Supreme Court issued notice to RBI on 30th August and tagged the petition of a Madurai Businessman with a batch of petitions seeking a direction to the central bank to accept demonetized notes of Rs. 1000 and Rs. 500.
A Bench of Justices N.V. Ramana, Indira Banerjee and Ajay Rastogi in K. Raman v Reserve Bank of India & ors also granted petitioner liberty to serve the Standing Counsel for Union of India in this matter.
K. Raman, in his petition, has declared that he is a textile businessman and an amount of Rs. 1,17,00,872 was not accepted by Tamil Nadu Mercantile Bank or any other bank even on the last day of the demonetization drive, i.e., 30th December 2016; this money, that was in rotation as part of his investment of Rs. 5 crores, was not his money or profits, but belonged to other establishments with which he had business associations. As the notes could no longer be circulated, he suffered huge losses, he lost his business and reputation and was being prosecuted under Negotiable Instruments Act for cheque dishonour due to insufficiency of funds in his account.
He has stated in his petition that his representation to the RBI dated 2nd July 2019 has also failed as RBI replied that the amount cannot be remitted in any bank.
There have been a number of individual petitions since demonetization and the apex court, “keeping in view the general public importance and the far reaching implications which the answers to the questions may have,” has referred the entire batch of petitions to a Constitutional Bench.

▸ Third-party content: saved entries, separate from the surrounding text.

Simulation summary

According to LDA, Sb4AlNAs4 (I-4, tetragonal) (under uniaxial strain of +1% in the [110] direction, other dimensions fixed) has a density of states within about 0.2 eV of the Fermi energy of 0.147 states/eV per atom.
According to rSCAN, MgVRu2 (P4/mmm, tetragonal) has a density of states within about 0.2 eV of the Fermi energy of 0.618 states/eV per atom and a Fermi-surface average of vF of 4.094 10⁵ m/s.
According to HSE06, La3RhAl3Ge2 (P-62m, hexagonal) has a density of states within about 0.2 eV of the Fermi energy of 0.227 states/eV per atom.
At the r²SCAN+SOC level, Au3BiTe4 (C2/m, monoclinic) (constrained to the Ag3BiTe4 lattice) shows a density of states within about 0.2 eV of the Fermi energy of 0.343 states/eV per atom.
At the r²SCAN+SOC level, V8Au (I4/mmm) (+2% biaxial strain in the (001) plane) shows a density of states within about 0.2 eV of the Fermi energy of 0.999 states/eV per atom.
At the LDA level, TaZn3 (P-6m2, hexagonal) (constrained to the TaAu3 lattice) shows a density of states within about 0.2 eV of the Fermi energy of 0.572 states/eV per atom and a Fermi-surface average of vF of 5.020 10⁵ m/s.
According to PBEsol, Sc2ZrN3 (P-3m1, trigonal) has a density of states within about 0.2 eV of the Fermi energy of 0.172 states/eV per atom, an arithmetic mean of the Voigt and Reuss shear moduli of 174.2 GPa, a Hill-averaged Young's modulus of 417.4 GPa, a single-crystal elastic constant C11 of 463.3 GPa, a single-crystal elastic constant C12 of 112.6 GPa and a single-crystal elastic constant C13 of 118.4 GPa.
According to mBEEF, Mg3Rh3Ge (R-3m, rhombohedral) has a density of states within about 0.2 eV of the Fermi energy of 0.164 states/eV per atom.
According to TASK, CaCo2O6 (P-31m) (on the lattice of CaIr2O6) has a density of states within about 0.2 eV of the Fermi energy of 0.542 states/eV per atom, a near-EF spin polarization of -99.64 % and a maximum local spin moment of 1.542 μB.
At the HSEsol level, P-Ti3AlC shows a density of states within about 0.2 eV of the Fermi energy of 0.413 states/eV per atom.
According to WC, TiZrIn (P63/mmc, hexagonal) has a density of states within about 0.2 eV of the Fermi energy of 1.174 states/eV per atom.
At the optB88-vdW level, HfPdAgSi2 (I-4m2) shows a density of states within about 0.2 eV of the Fermi energy of 0.303 states/eV per atom.
According to rSCAN, TiO (titanium(II) oxide) (P-62m, hexagonal) ((10-10)-plane biaxial strain: -2.4%, cell clamped out of plane) has a density of states within about 0.2 eV of the Fermi energy of 0.104 states/eV per atom.
At the r²SCAN level, CaLaZn (I4mm, tetragonal) shows a density of states within about 0.2 eV of the Fermi energy of 0.854 states/eV per atom, a Fermi-surface average of vF of 2.903 10⁵ m/s, an unscreened plasma energy averaged over polarisation directions of 2.772 eV, a basal-plane Drude plasma energy ħω_p of 3.251 eV, an ωp ∥ c of 1.381 eV and a bulk resistivity × MFP, directional mean of 22.69 10⁻¹⁶ Ω m².
At the LDA level, Ca4AuZn (P4/mmm, tetragonal) shows a density of states within about 0.2 eV of the Fermi energy of 0.843 states/eV per atom.
According to PBEsol, rock-salt ZrN (Fm-3m) (+2.25% shear strain between [001] and [110]) has a density of states within about 0.2 eV of the Fermi energy of 0.324 states/eV per atom, a Fermi-surface average of vF of 10.24 10⁵ m/s, an energy relative to the unstrained structure of 1.902 meV/atom and a shear stress of 2.471 GPa.
According to WC, ScMo5 (C2/m, monoclinic) (biaxial ε∥ = +0.75%, (001) plane) has a density of states within about 0.2 eV of the Fermi energy of 0.681 states/eV per atom, an energy relative to the unstrained structure of 2.250 meV/atom and a ⟨σ∥⟩ (tension positive) of 2.982 GPa.
At the PBEsol level, Cd2SnPbGe2P2As2 (P1, triclinic) shows a density of states within about 0.2 eV of the Fermi energy of 0.123 states/eV per atom.
According to LDA, Ag2Cu2InSn (I4mm, tetragonal) has a density of states within about 0.2 eV of the Fermi energy of 0.361 states/eV per atom.
At the v2-sregTM level, PbSi3CGe3 (Amm2) shows a density of states within about 0.2 eV of the Fermi energy of 0.256 states/eV per atom.
At the vdW-DF2 level, SrMg2Ag4 (I4/mmm, tetragonal) (remark: doubtful) shows a density of states within about 0.2 eV of the Fermi energy of 0.357 states/eV per atom.
At the LDA level, Ti2PtS4Se2 (P3m1, trigonal) shows a density of states within about 0.2 eV of the Fermi energy of 0.245 states/eV per atom.
At the r²SCAN level, Hf2Cu (P4/mmm, tetragonal) shows a density of states within about 0.2 eV of the Fermi energy of 1.113 states/eV per atom, an unscreened plasma energy averaged over polarisation directions of 3.510 eV, a basal-plane Drude plasma energy ħω_p of 3.587 eV, an ωp ∥ c of 3.351 eV, a bulk resistivity × MFP, directional mean of 12.12 10⁻¹⁶ Ω m² and a ρλ figure of merit for basal-plane transport of 11.55 10⁻¹⁶ Ω m².
At the HISS level, MnTlAl2 (I4/mmm, tetragonal) (remark: not the ground state) shows a density of states within about 0.2 eV of the Fermi energy of 0.381 states/eV per atom, a near-EF spin polarization of -18.85 % and a maximum local spin moment of 4.495 μB.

compound & symmetry & system & method & remark & result & experiment \\
\hline
HfO2 & P42/nmc & - & GGA-PBEsol & doubtful & shear modulus (Hill average) 77.92 GPa; Young's modulus (Hill average) 207.7 GPa; elastic constant C11 402.3 GPa; elastic constant C12 244.9 GPa; elastic constant C13 70.79 GPa; elastic constant C33 341.4 GPa & HfO2 (P21/c): shear modulus 109.2 GPa (powder, sonic resonance at room temperature); HfO2 (phase not stated): Young's modulus 220 GPa \\
Mg2Pb & Fm-3m & on the lattice of Mg2Sn & r²SCAN & - & shear modulus (Hill average) 33.04 GPa; Young's modulus (Hill average) 80.71 GPa; elastic constant C11 85.51 GPa; elastic constant C12 29.71 GPa; elastic constant C44 36.98 GPa & unstrained Mg2Pb (Fm-3m): shear modulus 28.4 GPa (Voigt average from measured stiffnesses), Young's modulus 68.2 GPa, C11 71.7 GPa, C12 22.1 GPa, C44 30.9 GPa \\
WMoAgAl5 & No. 123 & - & PET-MAD-S 1.6 (machine-learned potential) & - & shear modulus (Hill average) 92.30 GPa; Young's modulus (Hill average) 228.0 GPa; elastic constant C11 229.6 GPa; elastic constant C12 141.7 GPa; elastic constant C13 75.70 GPa; elastic constant C33 249.0 GPa & - \\
face-centered cubic Rh & - & - & GFN1-xTB (tight binding) & - & shear modulus (Hill average) 88.99 GPa; Young's modulus (Hill average) 231.6 GPa; elastic constant C11 302.7 GPa; elastic constant C12 139.5 GPa; elastic constant C44 94.30 GPa & shear modulus 154.2 GPa (single crystal, Voigt average of elastic constants measured at room temperature), Young's modulus 380 GPa (fcc, 298 K, annealed), C11 413 GPa (fcc, 300 K), C12 194 GPa (single crystal), C44 184 GPa (single crystal) \\
Hf$_{3}$ZrN$_{4}$ & C2/m & - & PET-OMat-S (machine-learned potential) & - & shear modulus (Hill average) 134.5 GPa; Young's modulus (Hill average) 341.9 GPa; Poisson's ratio (Hill average) 0.271; longitudinal speed of sound in a polycrystal 5.967 km/s; transverse speed of sound in a polycrystal 3.343 km/s; elastic Debye temperature 486.9 K & - \\
dhcp Al & P6$_{3}$/mmc & - & EAM (force field) & - & shear modulus (Hill average) 22.82 GPa; Young's modulus (Hill average) 62.12 GPa; elastic constant C11 126.1 GPa; elastic constant C12 67.80 GPa; elastic constant C13 52.65 GPa; elastic constant C33 88.43 GPa & Al (Fm-3m): shear modulus 25 GPa, Young's modulus 70 GPa (bulk) \\
SbFeO$_{3}$ & R3m & - & PET-OMat-S (machine-learned potential) & - & shear modulus (Hill average) 22.21 GPa; Young's modulus (Hill average) 60.69 GPa; elastic constant C11 172.6 GPa; elastic constant C12 82.17 GPa; elastic constant C13 21.82 GPa; elastic constant C33 117.1 GPa & - \\
AlTi$_{4}$C$_{2}$As & P$\bar{6}$m2 & - & MACE-MPA-0 (machine-learned potential) & - & shear modulus (Hill average) 88.94 GPa; Young's modulus (Hill average) 223.4 GPa; elastic constant C11 281.3 GPa; elastic constant C12 111.8 GPa; elastic constant C13 97.92 GPa; elastic constant C33 211.2 GPa & - \\
Sn$_{7}$Si & P$\bar{4}$3m & - & DFT-LDA & doubtful & shear modulus (Hill average) 17.56 GPa; Young's modulus (Hill average) 47.16 GPa; elastic constant C11 72.70 GPa; elastic constant C12 38.77 GPa; elastic constant C44 17.97 GPa; Poisson's ratio (Hill average) 0.343 & - \\
Ba2SnPbO6 & P4/mmm & - & MACE-MPA-0 (machine-learned potential) & - & shear modulus (Hill average) 65.27 GPa; Young's modulus (Hill average) 164.3 GPa; Poisson's ratio (Hill average) 0.258; longitudinal speed of sound in a polycrystal 5.196 km/s; transverse speed of sound in a polycrystal 2.966 km/s; elastic Debye temperature 392.8 K & - \\
Zr4GeAlC2 & P-6m2 & - & SevenNet-0 (machine-learned potential) & - & shear modulus (Hill average) 45.00 GPa; Young's modulus (Hill average) 120.1 GPa; elastic constant C11 172.8 GPa; elastic constant C12 84.70 GPa; elastic constant C13 98.94 GPa; elastic constant C33 179.0 GPa & - \\
In$_{2}$TeSe & R3m & - & PBE+D4 & - & shear modulus (Hill average) 13.76 GPa; Young's modulus (Hill average) 35.19 GPa; elastic constant C11 55.61 GPa; elastic constant C12 17.21 GPa; elastic constant C13 15.87 GPa; elastic constant C33 35.06 GPa & - \\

TeAsBr in P3m1 | LDA | elastic stiffness coefficient c13: 19.86 GPa | elastic stiffness coefficient c33: 41.74 GPa | elastic stiffness coefficient c44: 18.28 GPa | νH: 0.249
Cs₂LiTlCl₆ in Fm3̄m, (001) in-plane biaxial strain of +0.5% | r2SCAN | density ρ: 4.005 g cm⁻³ | mean nearest-neighbor separation: 2.819 angstrom | distance from lithium to the closest atom in its first coordination shell: 2.587 angstrom | longest Li bond length in the first coordination shell: 2.637 angstrom | out-of-plane strain ε⊥ for the (001) orientation: -0.469 %
Ca₂PtH₄ in I4/mmm | PBEsol | elastic stiffness coefficient c33: 121.6 GPa | elastic stiffness coefficient c44: 36.15 GPa | νH: 0.233 | isotropic aggregate VP: 4.410 km s⁻¹ | aggregate shear-wave velocity VS: 2.601 km s⁻¹ | θD from elastic constants: 378.0 K
Ba₂Zn₂AsSbF₂ in P4mm | PBEsol | heat of formation: -1.85 eV atom⁻¹
CsZnInCl₆ in P312 | PET-OMAD-S (machine-learned potential) | elastic stiffness coefficient c44: 6.65 GPa | νH: 0.325 | isotropic aggregate VP: 2.998 km s⁻¹ | aggregate shear-wave velocity VS: 1.526 km s⁻¹ | θD from elastic constants: 162.2 K
W₃Mo₃Al₂C₄ in P3̄m1 | PBEsol | heat of formation: -0.01 eV atom⁻¹
SrPd₂Pt₂Ag in Imm2 | r2SCAN | density ρ: 11.97 g cm⁻³ | mean nearest-neighbor separation: 2.839 angstrom | unit-cell edge length a: 5.364 angstrom | b-axis length: 5.409 angstrom | c lattice constant: 7.633 angstrom | mean Pd–neighbor distance (6 nearest neighbors): 2.699 angstrom
hafnon (HfSiO₄) | r2SCAN | theoretical E_gap: 6.00 eV [expt.: HfSiO4 (amorphous): band gap 6.0 eV]
CrPt₂Pd in P4/mmm | r2SCAN | density of electronic states g(E) within roughly 0.4 eV on either side of the Fermi level: 1.151 states/eV per atom | spin polarization around the Fermi energy: 42.70 % | Γ-point frequency of the computational cell's topmost phonon branch: 232.9 cm-1 | largest local spin magnetic moment μ_spin: 3.245 Bohr magnetons
Zr₂N₂Se in P3̄m1 | PBEsol | cell volume per atom: 15.0 Å³ per atom
Ba₃Ti₂S₇ in I4/mmm, P = 2 GPa | optB88-vdW | theoretical E_gap: 0.00 eV
TaV₂C₃ in P6̄m2 | PBEsol+SOC | density of electronic states g(E) within roughly 0.4 eV on either side of the Fermi level: 0.770 states/eV per atom | largest local spin magnetic moment μ_spin: 0.539 Bohr magnetons | magnitude of the largest atomic orbital magnetic moment: 0.019 Bohr magnetons
Zr6In2N in Fm-3m | PET-OMAD-S (machine-learned potential) | Voigt–Reuss–Hill shear modulus: 41.84 GPa | VRH Young's modulus: 111.9 GPa | elastic stiffness coefficient c11: 152.9 GPa | elastic stiffness coefficient c12: 94.76 GPa | elastic stiffness coefficient c44: 53.39 GPa | νH: 0.337
Pb₂Sn₂SeTe₃ in R3m, (0001) in-plane biaxial strain of +1% | rev-vdW-DF2 | cell volume per atom: 32.3 Å³ per atom
MgSc₂HfN₄ in P2/m, under uniaxial strain of +3% in the [100] direction | PET-OMAD-S (machine-learned potential) | cell volume per atom: 11.3 Å³ per atom
Heusler TiCo₂Al | SevenNet-l3i5 (machine-learned potential) | cell volume per atom: 12.4 Å³ per atom
La2FeAlO6 in I4/m | optB86b-vdW+SOC (remark: not the ground state) | largest local spin magnetic moment μ_spin: 2.253 Bohr magnetons | magnitude of the largest atomic orbital magnetic moment: 0.187 Bohr magnetons
LuAu₂GaS₄ in I4̄ | HSE06 | heat of formation: -0.80 eV atom⁻¹
AgBr₃ in R3̄m | r2SCAN | heat of formation: -0.36 eV atom⁻¹
CdGe₄Te₅ in I4/mmm, with the lattice vectors of CdSn₄Te₅ | PET-OMat-S (machine-learned potential) (remark: without LO-TO splitting) | highest optical phonon frequency at Γ: 155 cm-1
HfPbO₄ in Pmmm | LDA | heat of formation: -2.55 eV atom⁻¹
AgTlSe₂O₈ in C2/m | PBEsol | cell volume per atom: 15.2 Å³ per atom
RuCu7 in Fm-3m | HLE17 | density of electronic states g(E) within roughly 0.2 eV on either side of the Fermi level: 0.446 states/eV per atom
RbCsAu₄P₂ in I4̄m2 | r2SCAN | relative permittivity εr (electronic contribution, averaged over directions): 7.936 | isotropically averaged refractive index n(λ → ∞): 2.817
NiAlH₆ in R3̄ | r2SCAN | elastic stiffness coefficient c33: 114.4 GPa | elastic stiffness coefficient c44: 39.19 GPa | νH: 0.078 | isotropic aggregate VP: 5.749 km s⁻¹ | aggregate shear-wave velocity VS: 3.889 km s⁻¹ | θD from elastic constants: 637.4 K
Cd5MgS4Te2 in Pmm2 | PBEsol | heat of formation: -0.63 eV atom⁻¹
TlTeS in P1 | r2SCAN+SOC | heat of formation: -0.19 eV atom⁻¹
RbCsI₂S₆ in Pm | TASK | conduction-band effective mass: 0.59 m_0
Rh₂ZnMg in P4/mmm | r2SCAN | density of electronic states g(E) within roughly 0.2 eV on either side of the Fermi level: 0.573 states/eV per atom | average vF: 5.570 10⁵ m/s | isotropically averaged Drude plasma energy: 6.734 eV | free-carrier plasma energy in the ab plane: 6.978 eV | Drude plasma energy ħω_p along the c axis: 6.215 eV | (ρλ)_avg over directions: 8.004 10⁻¹⁶ Ω m²
Hf₃Te₂ in I4/mmm, under uniaxial strain of +4.5% in the [100] direction | r2SCAN+D3(BJ) (remark: without LO-TO splitting) | highest optical phonon frequency at Γ: 177 cm-1
KLiRbIrH6 in F-43m | HSE06 | conduction-band effective mass: 0.55 m_0
Pd3Ag in Pm-3m, -2.25% biaxial strain in the (001) plane | MN12-SX (remark: doubtful) | average vF: 6.413 10⁵ m/s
Within r2SCAN + spin-orbit coupling, KNaIn2Cl8 (I-4, #82) is found to have a spin splitting of the valence band of 0.00 meV and an energy separation of the spin-split conduction bands of 0.00 meV.
tin(II) carbonate (Pnma, #62) was studied in r2SCAN + spin-orbit coupling, where its spin splitting of the valence band equals 0.00 meV, its VB spin-splitting coefficient α equals 0.00 eV Å, its energy separation of the spin-split conduction bands equals 0.00 meV and its conduction-band spin-splitting coefficient α equals 0.00 eV Å.
BaSr4Te5 (I4/mmm, #139) was studied in r2SCAN + spin-orbit coupling, where its spin splitting of the valence band equals 0.00 meV, its VB spin-splitting coefficient α equals 0.00 eV Å, its energy separation of the spin-split conduction bands equals 0.00 meV and its conduction-band spin-splitting coefficient α equals 0.00 eV Å.
Within r2SCAN + spin-orbit coupling, SrNbO2N (P42/mcm) is found to have a spin splitting of the valence band of 0.00 meV, a VB spin-splitting coefficient α of 0.00 eV Å, an energy separation of the spin-split conduction bands of 0.00 meV and a conduction-band spin-splitting coefficient α of 0.00 eV Å.
BaWO3(SeO3) (P2_1/c, #14) was studied in r2SCAN + spin-orbit coupling, where its spin splitting of the valence band equals 0.00 meV, its VB spin-splitting coefficient α equals 0.00 eV Å, its energy separation of the spin-split conduction bands equals 0.00 meV and its conduction-band spin-splitting coefficient α equals 0.00 eV Å.
Within r2SCAN + spin-orbit coupling, Cs3ZnF5 (I4/mcm, #140) is found to have a spin splitting of the valence band of 0.00 meV, a VB spin-splitting coefficient α of 0.00 eV Å, an energy separation of the spin-split conduction bands of 0.00 meV and a conduction-band spin-splitting coefficient α of 0.00 eV Å.
gallium tantalate (C2/m, #12) was studied in r2SCAN + spin-orbit coupling, where its spin splitting of the valence band equals 0.00 meV, its VB spin-splitting coefficient α equals 0.00 eV Å, its energy separation of the spin-split conduction bands equals 0.00 meV and its conduction-band spin-splitting coefficient α equals 0.00 eV Å.
Within r2SCAN + spin-orbit coupling, NaTl3W2O8 (P-3m1, #164) is found to have a spin splitting of the valence band of 0.00 meV, a VB spin-splitting coefficient α of 0.00 eV Å, an energy separation of the spin-split conduction bands of 0.00 meV and a conduction-band spin-splitting coefficient α of 0.00 eV Å.
X2-Lu2SiO5 (C2/c) was studied in r2SCAN + spin-orbit coupling, where its spin splitting of the valence band equals 0.00 meV, its VB spin-splitting coefficient α equals 0.00 eV Å, its energy separation of the spin-split conduction bands equals 0.00 meV and its conduction-band spin-splitting coefficient α equals 0.00 eV Å.
C20H16N4O4 (P-1, #2) was studied in r2SCAN + spin-orbit coupling, where its spin splitting of the valence band equals 0.00 meV, its VB spin-splitting coefficient α equals 0.00 eV Å, its energy separation of the spin-split conduction bands equals 0.00 meV and its conduction-band spin-splitting coefficient α equals 0.00 eV Å.
Within r2SCAN + spin-orbit coupling, Na2Mg2(C2O4)3·2H2O (P2_1/c, #14) is found to have a spin splitting of the valence band of 0.00 meV, a VB spin-splitting coefficient α of 0.00 eV Å, an energy separation of the spin-split conduction bands of 0.00 meV and a conduction-band spin-splitting coefficient α of 0.00 eV Å.
Rb2GeW3O12 (C2, #5) was studied in r2SCAN + spin-orbit coupling, where its spin splitting of the valence band equals 0.00 meV and its energy separation of the spin-split conduction bands equals 180 meV.
K3Cu3Ta2S8 (C2/c, #15) was studied in r2SCAN + spin-orbit coupling, where its spin splitting of the valence band equals 0.00 meV, its VB spin-splitting coefficient α equals 0.00 eV Å, its energy separation of the spin-split conduction bands equals 0.00 meV and its conduction-band spin-splitting coefficient α equals 0.00 eV Å.
Within r2SCAN + spin-orbit coupling, SrAsH (R3m, #160) is found to have a spin splitting of the valence band of 0.00 meV, an energy separation of the spin-split conduction bands of 0.00 meV and a conduction-band spin-splitting coefficient α of 0.17 eV Å.
Within r2SCAN + spin-orbit coupling, C18H10S2 (P21/c) is found to have a spin splitting of the valence band of 0.00 meV, a VB spin-splitting coefficient α of 0.00 eV Å, an energy separation of the spin-split conduction bands of 0.00 meV and a conduction-band spin-splitting coefficient α of 0.00 eV Å.
BaH2SiP4O14 (P-1, #2) was studied in r2SCAN + spin-orbit coupling, where its spin splitting of the valence band equals 0.00 meV, its VB spin-splitting coefficient α equals 0.00 eV Å, its energy separation of the spin-split conduction bands equals 0.00 meV and its conduction-band spin-splitting coefficient α equals 0.00 eV Å.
Computed values

Formula & Symmetry & System & Theory & Remark & Result \\
\hline
K2CaC2O6 & R-3m & -1.5% biaxial strain in the (0001) plane, other dimensions held & PBE & - & strain energy 3.543 meV atom⁻¹; average of the two in-plane principal stresses (tension taken as positive) -2.331 GPa \\
hexagonal Cu3S2Se & P-6m2 & (0001) plane strained biaxially by -3% & SevenNet-l3i5 (machine-learned potential) & - & strain energy 19.96 meV atom⁻¹; average of the two in-plane principal stresses (tension taken as positive) -6.236 GPa \\
HfZr3O8 & Amm2 & -1.5% uniaxial strain along [001] & PBE & - & strain energy 2.281 meV atom⁻¹; σ (uniaxial, tension positive) -4.000 GPa \\
WZ gallium arsenide & - & uniaxial [11-20] strain of +1.2% & PET-OMAD-S (machine-learned potential) & - & strain energy 0.924 meV atom⁻¹; σ (uniaxial, tension positive) 1.107 GPa \\
orthorhombic GaTlSeTe & Fmmm & uniaxial [100] strain of -1.6% & PET-OMAD-S (machine-learned potential) & - & strain energy 1.373 meV atom⁻¹; σ (uniaxial, tension positive) -1.028 GPa \\
CuAu-ordered In0.5Ga0.5Sb & P-4m2 & applied [100]–[001] shear of +3.6% & MACE-MPA-0 (machine-learned potential) & - & strain energy 3.881 meV atom⁻¹; σ_shear 1.047 GPa \\
tetragonal Ta2BaLi2O7 & I4/mmm & uniaxial [110] strain of +0.75% & r2SCAN & - & strain energy 0.502 meV atom⁻¹; σ (uniaxial, tension positive) 1.927 GPa \\
hexagonal ordered W0.5Mo0.5Se2 & P-6m2 & (0001) plane strained biaxially by +1.2% & GFN1-xTB (tight binding) & - & strain energy 3.083 meV atom⁻¹; average of the two in-plane principal stresses (tension taken as positive) 2.052 GPa \\
tetragonal ordered Zr0.4Ti0.6N & I4/mmm & (001) plane strained biaxially by +0.75% & PET-MAD-S 1.6 (machine-learned potential) & - & strain energy 2.116 meV atom⁻¹; average of the two in-plane principal stresses (tension taken as positive) 4.136 GPa \\
HfTi5N6 & C2/m & -0.8% biaxial strain in the (010) plane & GFN1-xTB (tight binding) & - & strain energy 1.363 meV atom⁻¹; average of the two in-plane principal stresses (tension taken as positive) -3.265 GPa \\
hexagonal PtSc5Sb3 & P63/mcm & (0001) plane strained biaxially by -1.5% & MACE-MPA-0 (machine-learned potential) & - & strain energy 5.326 meV atom⁻¹; average of the two in-plane principal stresses (tension taken as positive) -2.670 GPa \\
hexagonal MoWS2Se2 & P-6m2 & +1% biaxial strain in (0001), no Poisson relaxation & PBE+D3(BJ) & - & strain energy 2.965 meV atom⁻¹; average of the two in-plane principal stresses (tension taken as positive) 2.518 GPa \\
monoclinic Cd4SSeTe2 & Pm & (001) plane strained biaxially by +1.2% & optB88-vdW & - & strain energy 1.584 meV atom⁻¹; average of the two in-plane principal stresses (tension taken as positive) 0.679 GPa \\
Sn2Ge5Si5 & P1 & +0.75% shear strain between [010] and [001] & PBEsol & doubtful: it relaxed to a cell whose proportions differ from the given one's by over 8% & strain energy 0.150 meV atom⁻¹; σ_shear 0.252 GPa \\
monoclinic yttrium niobate & P2/c & (001) plane strained biaxially by +2.4% & PBEsol & - & strain energy 10.95 meV atom⁻¹; average of the two in-plane principal stresses (tension taken as positive) 5.927 GPa \\
hexagonal Co5Y & P6/mmm & (0001) plane strained biaxially by +0.75% & PET-OMat-S (machine-learned potential) & - & strain energy 0.991 meV atom⁻¹; average of the two in-plane principal stresses (tension taken as positive) 1.514 GPa \\
tetragonal HgMg2SeTe2 & I-4m2 & (001) plane strained biaxially by +1.2% & PBE & - & strain energy 1.028 meV atom⁻¹; average of the two in-plane principal stresses (tension taken as positive) 0.447 GPa \\
monoclinic In3Se2S & Cm & (001) plane strained biaxially by +1.5% & SevenNet-0+D3(BJ) (machine-learned potential) & - & strain energy 3.373 meV atom⁻¹; average of the two in-plane principal stresses (tension taken as positive) 1.206 GPa \\
anatase-type zirconia & - & uniaxial [001] strain of +0.5% & PBEsol & - & strain energy 0.103 meV atom⁻¹; σ (uniaxial, tension positive) 0.625 GPa \\
Sr2HfRuO6 & P4/mmm & -0.8% biaxial strain in the (100) plane & SevenNet-0 (machine-learned potential) & - & strain energy 1.377 meV atom⁻¹; average of the two in-plane principal stresses (tension taken as positive) -2.064 GPa \\
zinc blende Si0.5Ge0.5 & - & (110) plane strained biaxially by +1.6% & GFN1-xTB (tight binding) & - & strain energy 5.368 meV atom⁻¹; average of the two in-plane principal stresses (tension taken as positive) 2.269 GPa \\
hexagonal titanium orthosilicate & P-6m2 & uniaxial [1-100] strain of +1% & rigid-ion Morse (force field) & - & strain energy 0.604 meV atom⁻¹; σ (uniaxial, tension positive) 0.986 GPa \\
hexagonal SnIn2NiO6 & P-6m2 & (0001) plane strained biaxially by +2.4% & PET-OMat-S (machine-learned potential) & - & strain energy 11.30 meV atom⁻¹; average of the two in-plane principal stresses (tension taken as positive) 5.600 GPa \\
HfSSe & P3m1 & -4.5% uniaxial strain along [0001] & MACE-MPA-0+D3(BJ) (machine-learned potential) & - & strain energy 8.147 meV atom⁻¹; σ (uniaxial, tension positive) -2.781 GPa \\
Ca3SiGe5 & R3 & -1.6% biaxial strain in the (0001) plane & PET-MAD-S 1.6 (machine-learned potential) & - & strain energy 4.896 meV atom⁻¹; average of the two in-plane principal stresses (tension taken as positive) -2.200 GPa \\
In2GaAlO6 & R3 & -1.2% uniaxial strain along [1-100] & MACE-MPA-0 (machine-learned potential) & - & strain energy 1.190 meV atom⁻¹; σ (uniaxial, tension positive) -2.903 GPa \\
MgZnSnO4 & Imma & +1.6% biaxial strain in the (001) plane & PBEsol & - & strain energy 2.386 meV atom⁻¹; average of the two in-plane principal stresses (tension taken as positive) 2.163 GPa \\
InGaSe2 & R3m & +4.5% uniaxial strain along [1-100], other dimensions held & rev-vdW-DF2 & - & strain energy 11.12 meV atom⁻¹; σ (uniaxial, tension positive) 2.873 GPa \\
monoclinic Cr2CuAgSe4 & Cm & (001) plane strained biaxially by +1% & MACE-MPA-0 (machine-learned potential) & - & strain energy 1.317 meV atom⁻¹; average of the two in-plane principal stresses (tension taken as positive) 1.013 GPa \\
monoclinic Al2Zn3Ge3N8 & Pm & uniaxial [100] strain of -0.8% & MACE-MPA-0 (machine-learned potential) & - & strain energy 0.459 meV atom⁻¹; σ (uniaxial, tension positive) -1.487 GPa \\
AlGaV2Se8 & C2 & -0.75% biaxial strain in the (001) plane & r²SCAN+D3(BJ)-ATM & doubtful: it includes the strain energy of another functional's geometry & strain energy 2.090 meV atom⁻¹ \\
PbFCl-type SrFBr & - & uniaxial [110] strain of -1% & PBE & - & strain energy 0.352 meV atom⁻¹; σ (uniaxial, tension positive) -0.487 GPa \\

The 9 questions formulated by the court in Vivek Narayan Sharma v. Union of India W.P(C) no. 206 of 2016 are:
“(i) Whether the notification dated 8th November 2016 is ultra vires Section 26(2) and Sections 7,17,23,24,29 and 42 of the Reserve Bank of India Act, 1934;
(ii) Does the notification contravene the provisions of Article 300(A) of the Constitution;
(iii) Assuming that the notification has been validly issued under the Reserve Bank of India Act, 1934 whether it is ultra vires Articles 14 and 19 of the Constitution;
(iv) Whether the limit on withdrawal of cash from the funds deposited in bank accounts has no basis in law and violates Articles 14, 19 and 21;
(v) Whether the implementation of the impugned notification(s) suffers from procedural and/or substantive unreasonableness and thereby violates Articles 14 and 19 and, if so, to what effect?
(vi) In the event that Section 26(2) is held to permit demonetization, does it suffer from excessive delegation of legislative power thereby rendering it ultra vires the Constitution;
(vii) What is the scope of judicial review in matters relating to fiscal and economic policy of the Government;
(viii) Whether a petition by a political party on the issues raised is maintainable under Article 32; and
(ix) Whether District Co-operative Banks have been discriminated against by excluding them from accepting deposits and exchanging demonetized notes.”
At the hearing dated 25th February 2019, Vivek Narayan’s petition was slated to be heard in judges’ chambers after four weeks. No further date is listed for hearing as per official website of the Supreme Court.